For Plaxo's feature that lets people publish their contact information on a Web page (mentioned above), members check whether to publish their business information or personal information (or both) and a URL is generated with a special key that will only display the requested information. This is also how HowdyCard handles privacy: users can keep several cards, each with their own password/URL to hand out to qualified recipients. A similar approach could be taken for publishing FOAF files, but it has a number of drawbacks. First, it results in several different URLs being generated to share different amounts of information (one for business information, another for personal information, etc.). This is cumbersome and potentially confusing, both for users ("which URLs do I give to whom?") and for computer programs like aggregators that might use the data ("how do these files relate to one another?"). Second, there is nothing directly preventing unauthorized users from viewing the protected information; it is up to members to keep their private URLs private, but this can be difficult when trying to share them with friends over e-mail and the Web, which are generally insecure and prone to leaving a trail.

One solution that has been proposed by useful inc. is to encrypt sensitive information using PGP and to store it in a separate file that is linked to the main FOAF file using the rdfs:seeAlso relation and the wot vocabulary. The idea is that anyone can see the public information, but only people with the right private keys can decrypt the additional sensitive information, and there is only one URL for everyone (since the extra information is linked to from within the main document). This is a clever technique, but it requires that everyone who wants access to the private information get a public/private key pair and publish the public key in advance. Furthermore the sensitive information needs to be encrypted using all of the public keys of would-be recipients. This means that if you want to give a new person access to your personal information, you need to get their public key and re-encrypt your sensitive file with this additional key. An alternative might be to use a single private key as a "password" and to give this key to trusted contacts, but while this simplifies publishing and permissioning, it ends up being more like the original scheme of distributing secret URLs (which are essentially passwords) and relying on security through obscurity.

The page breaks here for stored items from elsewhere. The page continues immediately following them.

{"formula": "Gd2ZrO5", "sg": "Cmcm", "case": "temperature: 300", "xc": "Boltzmann equation in PET-OMat, on a structure that the potential relaxed and DFT didn't", "remark": "without scattering by spins", "average phonon thermal conductivity at 300 K from Boltzmann transport with an ML potential [W/(m K)]": 7.49, "highest principal lattice thermal conductivity at 300 K from the Peierls–Boltzmann equation with a machine-learned force field [W/(m K)]": 9.08, "lattice thermal conductivity along the least conductive direction at 300 K (BTE, machine-learned potential) [W/(m K)]": 5.23, "ratio of κ_L along the most conductive direction to that along the least conductive at 300 K (Boltzmann transport, ML interatomic potential)": 1.74, "average lattice thermal conductivity without isotope scattering at 300 K from the Boltzmann transport equation with a machine-learned interatomic potential [W/(m K)]": 7.53, "lattice thermal conductivity along the a axis at 300 K from the Boltzmann transport equation with a machine learning interatomic potential [W/(m K)]": 9.08}
{"formula": "Ag2HgSnSe2S2", "sg": "C2", "case": "carriers: holes", "xc": "HSE06", "HSE06 hole effective mass along the lightest direction [m0]": 0.75, "largest principal hole effective mass (HSE06) [m0]": 1.04, "assured hole DOS mass m_dh calculated with the HSE06 hybrid functional [m0]": 0.80, "valence band complexity factor N_v*K* from HSE06": 0.9, "assured valence-band Fermi surface complexity factor N_v*K* from HSE06": 0.9, "minimum vertical separation between the two highest valence bands near the VBM (HSE06) [eV]": 0.07}
{"formula": "Na3As-type Na3P", "xc": "r²SCAN", "volume [Å³ per atom]": 23, "experiment": "volume 23.32 Å³/atom (165 K, diffraction)"}
{"formula": "VFe4Co", "sg": "P4/mmm", "case": "(213) surface", "xc": "r²SCAN", "surface energy [J m-2]": 2.8}
{"formula": "Be2Si2Sb3P", "sg": "C2", "xc": "r²SCAN", "E_f [eV/atom]": -0.1}
{"formula": "Zr3GeO8", "sg": "I-42m", "xc": "an optimally tuned hybrid (PBE-based, with a spin-orbit correction)", "calculated E_g,dir − E_g,fund (OT hybrid functional) [eV]": 0.19}
{"formula": "Bi2Sb2Se3", "sg": "R-3m", "xc": "Meep, on r²SCAN+D4", "wire-grid polarisation extinction ratio for 193 nm light [dB]": 6.1, "WGP transmittance at 193 nm [%]": 21}
{"formula": "RaSrTi2O6", "sg": "P4/mmm", "xc": "r²SCANh", "volume [Å³ per atom]": 12}
{"formula": "Ca3SbN", "sg": "P6_3/mmc", "case": "wavelength: 980, thickness: 1500, diameter: 30, bias: 3, gap: HSE06, bands: semilocal", "xc": "a photodiode's simulation (drift-diffusion, with HSE06's gap and AMSET on r²SCAN's bands)", "remark": "for evenly absorbed light, since the calculation absorbs none", "photodiode f_3dB [GHz]": 5.04, "saturation photocurrent density [A/cm²]": 1462.1}
{"formula": "BaAl2Ti2O8", "sg": "P-3", "xc": "Boltzmann equation in r²SCAN", "off-diagonal share of the lattice thermal conductivity at 300 K from r2SCAN Boltzmann transport [%]": 8.63, "κ_L anisotropy (max/min) at 300 K from the r²SCAN phonon BTE": 1.81, "minimum principal component of κ_ph(300 K) from the BTE at the r²SCAN level [W/(m K)]": 2.41, "average frequency-normalised phonon broadening at 300 K at the r2SCAN level [%]": 2.1, "r2SCAN direction-averaged lattice thermal conductivity κ_L at 300 K [W/(m K)]": 3.71}
{"formula": "SrZnSi", "sg": "P6_3/mmc", "xc": "r²SCAN", "volume [Å³ per atom]": 24}
{"formula": "HfGeO4", "sg": "I41/a", "xc": "Boltzmann equation in the hybrid HSE06", "proportion of lattice thermal conductivity due to interband phonon tunnelling at 300 K (Boltzmann transport, HSE06) [%]": 3.01, "ratio of κ_L along the most conductive direction to that along the least conductive at 300 K (Boltzmann transport, HSE06)": 1.43, "κ_L along the lowest-κ direction at 300 K (HSE06, BTE) [W/(m K)]": 9.59, "mean relative phonon linewidth at 300 K (HSE06) [%]": 1.1, "mean phonon thermal conductivity at 300 K from Boltzmann transport with the HSE06 hybrid functional [W/(m K)]": 12.36}
{"formula": "MgRuO4", "sg": "P2/c", "xc": "r²SCAN", "volume [Å³ per atom]": 11}
{"formula": "Ca4Bi2O9", "sg": "P-3c1", "xc": "r²SCAN+rVV10", "r2SCAN Boltzmann-transport lattice thermal conductivity κ_l along the best-conducting direction at 300 K [W/(m K)]": 6.45}
{"formula": "Rb4HfS4", "sg": "I-42m", "xc": "r²SCAN+rVV10", "mass per unit volume [g/cm3]": 2.81, "energy relative to competing phases [meV/atom]": 137, "cohesive energy of the solid [eV/atom]": 3.95}
{"formula": "Li3TmS3", "sg": "R-3", "xc": "HSE06", "remark": "4f levels left out", "calculated electronic band gap [eV]": 4.1}
{"formula": "AgZn2InTe4", "sg": "I-42m", "xc": "Slack's formula on r²SCAN+rVV10's elastic constants", "phonon thermal conductivity at T = 300 K (Slack model) [W/(m K)]": 1.4}
{"formula": "BaSn2S3", "sg": "P2_1/m", "xc": "r²SCAN+rVV10", "mass per unit volume [g/cm3]": 4.84, "energy relative to competing phases [meV/atom]": -10, "cohesive energy of the solid [eV/atom]": 4.27, "experiment": "BaSn2S3 (monoclinic): density 4.88 g/cm³ (calculated from X-ray cell)"}
{"formula": "Cs3Bi7Se12", "sg": "Cm", "xc": "r²SCAN+rVV10 with the gap of HSE06, with independent particles", "extinction coefficient κ of the film at a wavelength of 193 nm": 1.17, "index of refraction of the film at 193 nm": 0.94}
{"formula": "Cd2ZnTe3", "sg": "Cc", "case": "bands: hse06, direction: fastest, kelvin: 300, field: 100, length: 50, screening: 0.062", "xc": "ensemble Monte Carlo (on r²SCAN's valleys corrected by HSE06, with an input set by hand)", "remark": "with an input chosen by hand", "electron v_d,max [10⁷ cm/s]": 1.48, "electron drift velocity reduction from E_peak to 2E_peak [%]": 33, "v_drift (electrons, F = 100 kV/cm) [10⁷ cm/s]": 0.63, "electron ⟨v⟩ over the first 50 nm travelled at F = 100 kV/cm [10⁷ cm/s]": 3.59}
{"formula": "RuSb2O6", "sg": "P4_2/mnm", "case": "double counting: fixed, bands: r2scan, kelvin: 600", "xc": "r²SCAN+DMFT at 600 K with a fixed double counting", "sensitivity of the electrical resistivity to a factor-of-ten decrease in the assumed scattering rate [%]": 88}
{"formula": "KSnO2", "sg": "P-1", "xc": "r²SCAN+rVV10", "r2SCAN-BTE κ_l ∥ a at 300 K [W/(m K)]": 4.21, "phonon thermal conductivity along b at 300 K from r²SCAN Boltzmann transport calculations [W/(m K)]": 1.60, "lattice contribution to the c-axis thermal conductivity at 300 K from Boltzmann transport theory at the r2SCAN level [W/(m K)]": 2.13, "phonon mean free path at 50% cumulative lattice thermal conductivity at 300 K (BTE, r2SCAN) [nm]": 23.9, "isotope-pure κ_ph at T = 300 K, averaged over directions (BTE, r2SCAN) [W/(m K)]": 2.40, "Γ_4ph/Γ_total of heat-carrying phonons at 300 K (r2SCAN, BTE) [%]": 5.8}
{"formula": "epsilon-TiO", "xc": "phonons alone in r²SCAN, at 300 K", "electron λ_mfp (300 K, r2SCAN, any SOC correction applied) [nm]": 24.2, "ρ_ph(300 K) [μΩ cm]": 24.87, "experiment": "TiO (phase not stated): resistivity 170 μΩ cm"}
{"formula": "Zr3Ru", "sg": "P4/mmm", "xc": "r²SCAN", "total magnetic moment per atom [μB/atom]": 0.0}
{"formula": "Li2Tl2GeTe4", "sg": "Ibam", "case": "temperature: 600, bands: hse06, carriers: electrons, doping: 19", "xc": "r²SCAN's bands fitted to HSE06's (with spin-orbit coupling)", "SOC-included HSE06 gap of the input bands [eV]": 0.77}
{"formula": "Cu2CdSiSe4", "sg": "Pmn2_1", "xc": "r²SCAN", "r2SCAN Boltzmann-transport lattice thermal conductivity κ_l along the best-conducting direction at 300 K [W/(m K)]": 3.25}
{"formula": "LuGaO3", "sg": "P6_3cm", "xc": "r²SCAN", "DOS effective mass of electrons m_de [m0]": 0.37, "m*_DOS,h [m0]": 11.10, "minimum interband spacing to the next-higher band over near-edge electron states [eV]": 1.07, "smallest principal value of the conduction-band effective mass tensor [m0]": 0.37, "effective electron mass m_n* in the direction of largest mass [m0]": 0.41, "energy separation between the CBM and the opposite-spin conduction band edge [eV]": 0.00}
{"formula": "Zr8Al (001)", "sg": "I4/mmm", "xc": "r²SCAN", "surface energy [J m-2]": 1.6}
{"formula": "rock salt ZnO", "xc": "r²SCAN", "E_f [eV/atom]": -1.5, "experiment": "ZnO (P63mc): formation enthalpy -348.28 kJ/mol (298.15 K)"}
{"formula": "Ge2Te3", "sg": "R-3m", "case": "(0001) surface", "xc": "r²SCAN+rVV10", "surface energy [J m-2]": 0.2}
{"formula": "quadruple perovskite LaCu3Cr4O12", "xc": "Boltzmann equation in r²SCAN+U", "average frequency-normalised phonon broadening at 300 K from r2SCAN+U Boltzmann transport calculations [%]": 0.57}
{"formula": "MgVO3", "sg": "Cmcm", "case": "gap: G0W0, wavelength: 193, period: 100, width: 30, height: 150", "xc": "r²SCAN+U with the gap of VASP's G₀W₀@r²SCAN, with independent particles", "index of refraction of the film at 193 nm": 2.49, "extinction coefficient κ of the film at a wavelength of 193 nm": 0.58}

Like extensibility, adding support for permissions and restricted viewing is essential for breaking FOAF out of a one-size-fits-all model and allowing more complex services to embrace FOAF without compromising data richness or privacy. We don't have a clear solution at this time and community feedback will be essential in deciding how to leverage existing technologies and how much responsibility should be placed on FOAF itself.

Authentication

The main difficulty in adding a permission model to FOAF is that there's no authentication of the person viewing a given FOAF file. Since FOAF files are static Web pages, they're available to any person (or computer program) that happens upon them, and there's no way to look up who's requesting to see a member's FOAF file and what permissions they've been granted. Within Plaxo, all our members are authenticated by their e-mail addresses (which are verified with a round-trip) and they each have a password, so when one member wants to look at another member's contact information, Plaxo knows exactly what information to show. Thus Plaxo internally supports restricted access to information without requiring extra URLs, private keys, or other shared passwords. If Plaxo were to let members publish their contact information using FOAF, we could provide a single URL for each member and require that other members login before getting access to the FOAF file. Once logged in, we could dynamically generate the FOAF file with the information the viewer was authorized to see.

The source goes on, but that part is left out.